Homepage: https://www.gnu.org/software/emacs
Author: Stefan Monnier
Define functions by their inliner
This package provides the macro `define-inline' which lets you define functions by defining their (exhaustive) compiler macro. The idea is that instead of doing like defsubst and cl-defsubst (i.e. from the function's definition, guess the best way to inline the function), we go the other way around: the programmer provides the code that does the inlining (as a compiler-macro) and from that we derive the definition of the function itself. The idea originated in an attempt to clean up `cl-typep', whose function definition amounted to (eval (cl--make-type-test EXP TYPE)).
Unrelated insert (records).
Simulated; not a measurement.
{"formula": "CuMn2O4", "space_group": "I4_1/amd", "property": "surface energy and work function", "of": {"face": "(1 0 1)", "terminations": ["Mn, with Cu at 0.60 Å beneath it as cut", "Cu, with 3 O at 0.66 Å beneath it as cut"]}, "method": {"name": "r²SCAN on a slab", "program": "dft", "known_error": "In our r²SCAN tests on four faces of Fe and Ni, work functions were 0.25 to 1.0 eV too low, and Fe's mean surface energy matched measurement; other magnets' are untested."}, "notes": ["The slab was started in the crystal's magnetic order, and no other was tried at the face.", "The surface stress is rough: in our test on one face of a metal, it went from 0.8 to 1.9 N/m with the mesh and the thickness.", "The moments are sizes, for each element's outermost atoms, however deep those lie. Each is within a sphere whose radius is about 0.4 of its atom's shortest bond, so a change in that bond at the face changes the value by that alone.", "The cut breaks 10.0 Mn–O (1.91 to 2.01 Å) and 6.7 Cu–O (1.99 Å) bonds per nm², for the two new faces together.", "The slab's two sides differ, so its energy and stress are their means, and any pair of numbers is in the order of the terminations.", "The slab's atoms weren't shaken in DFT, so any distortion that orders the orbitals at the face may have been missed. In our tests with a U on six faces whose ions have a choice of orbitals, shaking lowered two surface energies, by 12 and 23%.", "The slab is bare and stoichiometric. A learned potential (PET-OMat) chose its cut and starting positions, from which r²SCAN relaxed it, with its middle held. A reconstruction may have been missed, and no other thickness was tried.", "The remaining notes are on the crystal's structure and ground state.", "r²SCAN binds monovalent Cu in oxides too weakly against divalent Cu and the metal, by about 0.1 eV for each Cu atom in our test against measurement. So it makes Cu₂O unstable against CuO and Cu, though the real one is stable.", "Without a U, r²SCAN can turn an insulating oxide or halide with moments into a metal.", "r²SCAN can give a metal moments that are too large, or that the real one lacks, and can choose the wrong order."], "caution": "Some of these results are doubtful; see the notes after them.", "structure": {"origin_choice": 2, "cell": {"a": 5.987, "c": 7.997}, "sites": [["Cu", "4a", 0, 0.75, 0.125], ["Mn", "8d", 0, 0, 0.5], ["O", "16h", 0, 0.0272, 0.262]], "relaxed_in": "r²SCAN", "starting_structure": "a calculated one from the Materials Project", "slab": {"atoms": 42, "thickness_A": 14.4, "surface_cell": {"a": 5.82, "b": 5.82, "gamma": 61.9}}}, "values": {"mean_surface_energy_J_per_m2": 1.03, "work_function_eV": [3.36, 5.62], "mean_tensile_surface_stress_averaged_over_directions_N_per_m": -0.2, "outer_atoms_move_out_from_slab_middle_A": [{"Mn": 0.02}, {"Cu": -0.69}], "moment_within_spheres_of_topmost_atoms_μB": [{"Mn": 3.9}, {"Mn": 2.55}], "their_moment_within_spheres_in_the_crystal_μB": [{"Mn": 2.98}, {"Mn": 2.98}]}, "ground_state": {"method": "r²SCAN", "program": "dft", "energy_above_hull_meV_per_atom": 28, "magnetic_order": "antiferromagnetic"}, "notes_on_the_results": {"notes": ["In r²SCAN+U (U = 1.7 eV on Mn) the crystal is a metal. Here it's relaxed and cut without the U, which our slabs keep only for closed shells, or for magnets with a clear gap. The slab's d or f electrons may still have settled in other orbitals than the crystal's, which isn't checked directly.", "Another cut of this face gives 0.86 J/m².", "The remaining notes are on the crystal's structure and ground state.", "The crystal's relaxation began in space group Fd-3m with 14 atoms in the primitive cell, and didn't keep that symmetry.", "Another structure of this formula, one from the Materials Project in space group Imma, lies 15 meV per atom below the crystal.", "Against the structure on which the magnetic orders were first compared, the lowest one's relaxation strains the crystal by up to 4.2%."]}, "run_times": {"this_property": ["The learned potential PET-OMat, first guess at the structure, which DFT may not use (14 atoms): 11 s on 4 vCPUs (AMD EPYC).", "The learned potential PET-OMat, screening and relaxations of candidate slabs, 4 runs: from 92 s (at most 134 atoms, 1 face) to 6.1 min (at most 96 atoms, 12 faces) on 16 vCPUs (AMD EPYC), summing to 15 min.", "r²SCAN relaxation in a fixed cell, 7 runs (spin-polarised, cell with vacuum): from 1.8 min (42 atoms, 49 k-points, 6 steps) to 10 min (84 atoms, 28 k-points, 12 steps) on 16 vCPUs (AMD EPYC), summing to 48 min.", "r²SCAN single point, 14 runs (spin-polarised): from 46 s (14 atoms, 1,400 k-points) to 9.3 min (84 atoms, 50 k-points, cell with vacuum) on 16 vCPUs (AMD EPYC), summing to 61 min.", "r²SCAN single point with band energies, 2 runs (84 atoms, spin-polarised, cell with vacuum): 7.9 min (49 k-points, bands at 16 k-points) and 8.1 min (60 k-points, bands at 22 k-points) on 16 vCPUs (AMD EPYC).", "Together these used 37 vCPU-hours.", "These runs were for 7 cuts of its faces together."]}}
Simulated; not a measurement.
{"formula": "ZnAuO2", "space_group": "P-1", "property": "refractive index and optical absorption", "method": {"name": "r²SCAN by independent particles, moved to HSE06's gap, without excitons, local fields, phonons or spin–orbit coupling", "program": "dft", "known_error": "In our tests on 54 crystals with direct gaps over 1.2 eV, it missed the refractive index measured below the gap by 3% on average, while Abbe numbers were about a quarter too high, and absorption near the edge was often only half the measured."}, "notes": ["If p, d or f levels of Au form a band edge, spin–orbit coupling mixes them, which can brighten a weak or forbidden transition, though not one that parity forbids, and can shrink the spread between polarisations.", "The onsets share the error of HSE06's gap. In our one test on a compound with trivalent Cu, Ag or Au, the mixed-valent AgO, HSE06's gap was a few tenths of an eV narrower than the measured one, though it often overstates other metals' gaps between d levels.", "Coordinates of k are in the reciprocal axes of the conventional cell.", "The remaining notes are on the crystal's structure and ground state.", "The gap of an oxide of Zn, Cd, In or tetravalent Sn in r²SCAN is often half the real one."], "caution": "Some of these results are doubtful; see the notes after them.", "values": {"refractive_index_at_long_wavelengths": 2.54, "electronic_permittivity": 6.43, "refractive_index_at_589_nm": 2.83, "refractive_index_at_589_nm_by_polarisation": {"at 35° from a": 2.41, "at 32° from b": 2.81, "at 31° from c": 3.2}, "birefringence_at_long_wavelengths": 0.406, "birefringence_at_589_nm": 0.787, "abbe_number": null, "onset_of_direct_absorption_at_1_per_μm_eV": 2.15, "onset_above_band_gap_eV": 0.45, "onset_of_direct_absorption_at_10_per_μm_eV": 3.13, "direct_absorption_at_589_nm_per_μm": 0, "efficiency_of_an_ideal_solar_cell_0.5_μm_thick_by_direct_absorption_percent": 14.3}, "structure": {"cell": {"a": 3.8, "b": 5.237, "c": 5.85, "alpha": 110.36, "beta": 108.85, "gamma": 97.42}, "sites": [["Zn", "2i", 0.2232, 0.774, 0.5128], ["Au", "1a", 0, 0, 0], ["Au", "1e", 0.5, 0.5, 0], ["O", "2i", 0.1253, 0.6533, 0.7833], ["O", "2i", 0.3682, 0.2042, 0.6325]], "relaxed_in": "r²SCAN", "starting_structure": "a calculated one from the Alexandria database"}, "ground_state": {"method": "r²SCAN", "program": "dft", "energy_above_hull_meV_per_atom": 86, "magnetic_order": "none"}, "notes_on_the_results": {"notes": ["Every transition is moved up by 0.86 eV, which makes the least direct gap 2.13 eV, as in HSE06. The band gap in HSE06 is 1.70 eV, and without phonons nothing is absorbed between the two.", "The transition across r²SCAN's least direct gap, at a point near k = (0.21, −0.24, 0.28), is weak: its Kane energy 2|p|²/m is 0.62 eV, as a mean over polarisations. The first transition at that point whose mean Kane energy is 1 eV or more lies 1.54 eV higher.", "Some polarisation reaches 1 per μm at 2.13 eV, and at 2.76 eV all of them do, a spread of 0.62 eV. The first polarisation lies at 26° from c and the last at 18° from b, 87° apart.", "Up to 9 eV, the mean ε₂, smoothed by 0.1 eV, has peaks of 7.5 at 4.1 eV and 8.7 at 6.0 eV.", "The mean index rises by 0.1776 from 656 to 486 nm, for an Abbe number of 10.3, which doesn't count, since the crystal absorbs at or near those wavelengths.", "Sunlight (AM1.5G) offers 22.4 mA/cm² above the band gap of 1.70 eV, of which a film 500 nm thick on a mirror, with no reflection at its front, absorbs 11.2 by direct transitions. With only the radiative loss of a perfect absorber with that gap, a film's efficiency would be 14.3%. With so indirect a gap a real film also absorbs with a phonon's help, as silicon does, and could be far more efficient.", "Spin–orbit coupling, which is left out, narrows the least direct gap by 0.06 eV, and may move the onsets by as much. The absorption at 589 nm could then be much stronger.", "In hindsight, the test on AgO probably shows no error of HSE06's."]}, "run_times": {"this_property": ["HSE06 single point with band energies (8 atoms, 175 k-points, bands at 7 k-points): 36 s on 16 vCPUs (Intel Xeon).", "r²SCAN single point with independent-particle optics (8 atoms, 324 k-points, 66 bands, k·p interpolation between the k-points): 55 s on 4 vCPUs (Intel Xeon).", "r²SCAN single point with independent-particle optics (8 atoms, 324 k-points, 1 k-point for the optics, 11 empty bands): 40 s on 4 vCPUs (Intel Xeon).", "Together these used 16 vCPU-minutes."]}}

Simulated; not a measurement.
{"formula": "Mg2Ge3O8", "space_group": "C2/m", "property": "point defect", "of": {"defect": "Al on Ge's site", "site": ["Ge", "2a", 0, 0, 0]}, "method": {"name": "r²SCAN supercell at one k-point, searched from several starting structures in PBEsol, corrected for its size, and set against HSE06's band edges", "program": "VASP 6.6.1, with our DFT code for the band edges and the permittivity, and pydefect 0.10.1 for the correction", "known_error": "Twenty-four acceptors' levels were 0.26 eV from measured ones on average, and mostly too deep, and localised holes were up to 0.8 eV too deep; formation energies were 0.5 eV off for Schottky and Frenkel pairs, nearly all in halides, and a like calculation of neutral oxygen vacancies was 0.8 eV off."}, "notes": ["The remaining notes are on the crystal's structure and ground state.", "The gap in r²SCAN is typically 20 to 30% too narrow, by our tests."], "caution": "Some of these results are doubtful; see the notes after them.", "values": {"host_band_gap_eV": 5.32, "stable_charges": [0, -1], "further_charges_may_be_stable": true, "transition_levels": [{"charges": "0/-1", "above_valence_band_eV": 1.53, "below_conduction_band_eV": 3.78, "kind": "hole localised at the defect"}], "formation_energy_with_fermi_level_at_valence_band_top_eV": {"0": 1.6, "-1": 3.14}, "formation_energy_with_fermi_level_in_mid_gap_eV": 0.48, "growth_for_these_energies": {"favours_the_defect": "most", "chemical_potentials_from_elements_at_0_K_eV": {"Al": -6.67, "Ge": -3.25}, "in_equilibrium_with": ["the phases into which the crystal would decompose, in its place", "O₂ gas at 1000 K and 1 bar", "solid GeO₂ from the Materials Project", "solid Al₂GeO₅ (structure by analogy)"]}, "unpaired_electrons": {"0": 1, "-1": 0}, "capture_of_a_carrier": {"charge_before": 0, "captures": "electron", "zero_phonon_line_eV": 3.78, "relaxation_energy_eV": 1.49, "mean_phonon_energy_meV": 66, "huang_rhys_factor": 22.5, "classical_barrier_to_nonradiative_capture_eV": 0.88, "emission_peak_if_radiative_eV": 2.29, "emission_width_at_300_K_eV": 0.8}}, "structure": {"cell": {"a": 9.912, "b": 5.691, "c": 4.882, "beta": 102.67}, "sites": [["Mg", "4i", 0.2874, 0, 0.8953], ["Ge", "2a", 0, 0, 0], ["Ge", "4h", 0, 0.2603, 0.5], ["O", "4i", 0.0999, 0, 0.3728], ["O", "4i", 0.3946, 0, 0.5992], ["O", "8j", 0.1135, 0.2262, 0.8697]], "relaxed_in": "r²SCAN", "starting_structure": "a calculated one from the Alexandria database"}, "ground_state": {"method": "r²SCAN", "program": "our DFT code", "energy_above_hull_meV_per_atom": 37, "magnetic_order": "none"}, "notes_on_the_results": {"notes": ["Charges from +1 to −1 were calculated, in a supercell of 78 atoms whose images lie 9.8 Å apart. There, at one mean-value k-point, away from Γ, VASP relaxed ten defect structures with PBEsol, and then, with r²SCAN, the best at each charge that the defect held. A relaxation stops, often at its first step in the second functional, once it is predicted to gain under 4 meV more in the first or 8 meV in the second, and that gain is counted. One that runs out of steps may have up to 50 meV left. The size correction (after Kumagai and Oba) uses a static permittivity of 7.5 to 10.8 by axis. Of two sites it is on the one that is lowest at a charge of −1, by 0.10 eV in PBEsol. Its other charges were started only there, and on another site its levels may differ.", "Aligned by the mean electrostatic potential, HSE06's valence-band top lies 0.87 eV below r²SCAN's, and its conduction-band bottom 0.32 eV above r²SCAN's, whose gap is 4.13 eV with the supercell's settings. Unless it is said below, a deep level stays put while those edges move, so its depth changes by that edge's shift.", "At the level (0/−1) the hole is localised on a pair of O that were 2.58 Å apart. Its energy is taken from the orbital that it empties, in the distorted cell with that orbital filled, since r²SCAN would spread it out, and moves with the valence-band top from r²SCAN to HSE06. It isn't known whether the defect can turn positive, since no starting structure put a second hole into the first one's distortion.", "At a charge of −1, it has 6 O at 1.87 to 1.91 Å, where Ge had 6 O at 1.87 to 1.91 Å. At a charge of 0 the defect has the localised hole. It is shared by two O, which close from 2.58 to 2.33 Å and hold 46% and 41% of its orbital.", "These energies put the crystal 37 meV per atom above its competing phases of other formulas, so it is taken as level with them, which narrows the chemical potentials' range or fixes them.", "At a charge of 0 the defect can capture an electron from the conduction-band bottom, which frees 3.78 eV. The atoms then move, by 2.1 amu^½ Å in mass-weighted distance, and give 1.49 eV to phonons, so the emission peaks at 2.29 eV. Of that relaxation, 0.42 eV is the correction for the cell's size, mostly for the ions' polarisation beyond it. The motion and its forces are only those within the cell. By the forces that set off that motion, the phonons' mean energy is 66 meV, and so the Huang–Rhys factor is 23. That makes the band 0.74 eV wide at half its height in the cold, and 0.80 eV at 300 K. The two states' parabolas cross 0.88 eV up, which is the classical barrier to capture without light. Any error in HSE06's gap passes into these energies. Stiff modes rule the phonons' mean energy, so the Huang–Rhys factor is a lower bound. In our tests in GaN, this method's emission peaks were 0.15 to 0.9 eV too low.", "By this method a hole also traps itself in the perfect crystal, by 0.92 eV, so no more than the rest of its depth binds it to the defect.", "With the Fermi level at the valence-band top, the formation energy is 2.63 eV at a charge of +1. By these runs that charge is never stable, and in a larger cell the defect may not keep it.", "O₂ is taken as no richer than at 1000 K and 1 bar, and all else is at 0 K. With the Fermi level less than 2.18 eV below the conduction-band bottom its energy is below zero, so it would form until it had pushed the Fermi level back.", "Only the nearest neighbours are listed, so longer bonds may be left out. HSE06 often makes so wide a gap too narrow, by a few tenths of an eV or, in the widest, by over 2 eV, so levels may lie further from one edge or both than is given, and one just inside the true gap may be missed. The edges' error also passes into the formation energies of charged states, and of those with a shallow or localised carrier."]}, "run_times": {"this_property": ["Our DFT code, r²SCAN single point (13 atoms, 64 k-points): 5 s on 4 vCPUs (AMD EPYC 9R45).", "Our DFT code, HSE06 single point with band energies (13 atoms, 48 k-points, bands at 1 k-point): 29 s on 16 vCPUs (AMD EPYC).", "Our DFT code, r²SCAN single point with band energies (13 atoms, 150 k-points, bands at 4 k-points): 8 s on 4 vCPUs (Intel Xeon Platinum 8488C).", "Our DFT code, r²SCAN DFPT Γ-point phonons, permittivity and Born charges with their ground state (13 atoms, 64 k-points, further k-points of its own for the field's response): 82 s on 4 vCPUs (Intel Xeon Platinum 8259CL).", "pydefect, finite-size charge corrections, 17 runs: 2 to 3 s each on 4 vCPUs (AMD EPYC), summing to 39 s.", "Its runs, timed or not, include those on the perfect crystal, and any on an element, but not those behind its hull of competing phases."]}}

The simplest use is for plain and simple inlinable functions. Rather than: (defmacro myaccessor (obj) (macroexp-let2 macroexp-copyable-p obj obj `(if (foop ,obj) (aref (cdr ,obj) 3) (aref ,obj 2)))) Or (defsubst myaccessor (obj) (if (foop obj) (aref (cdr obj) 3) (aref obj 2))) Or (cl-defsubst myaccessor (obj) (if (foop obj) (aref (cdr obj) 3) (aref obj 2))) You'd do (define-inline myaccessor (obj) (inline-letevals (obj) (inline-quote (if (foop ,obj) (aref (cdr ,obj) 3) (aref ,obj 2))))) Other than verbosity, you get the best of all 3 above without their respective downsides: - defmacro: can't be passed to `mapcar' since it's not a function. - defsubst: not as efficient, and doesn't work as a `gv' place. - cl-defsubst: only works by accident, since it has latent bugs in its handling of variables and scopes which could bite you at any time. (e.g. try (cl-defsubst my-test1 (x) (let ((y 5)) (+ x y))) and then M-: (macroexpand-all '(my-test1 y)) RET) There is still one downside shared with the defmacro and cl-defsubst approach: when the function is inlined, the scoping rules (dynamic or lexical) will be inherited from the call site. Of course, since define-inline defines a compiler macro, you can also do call-site optimizations, just like you can with `defmacro', but not with defsubst nor cl-defsubst.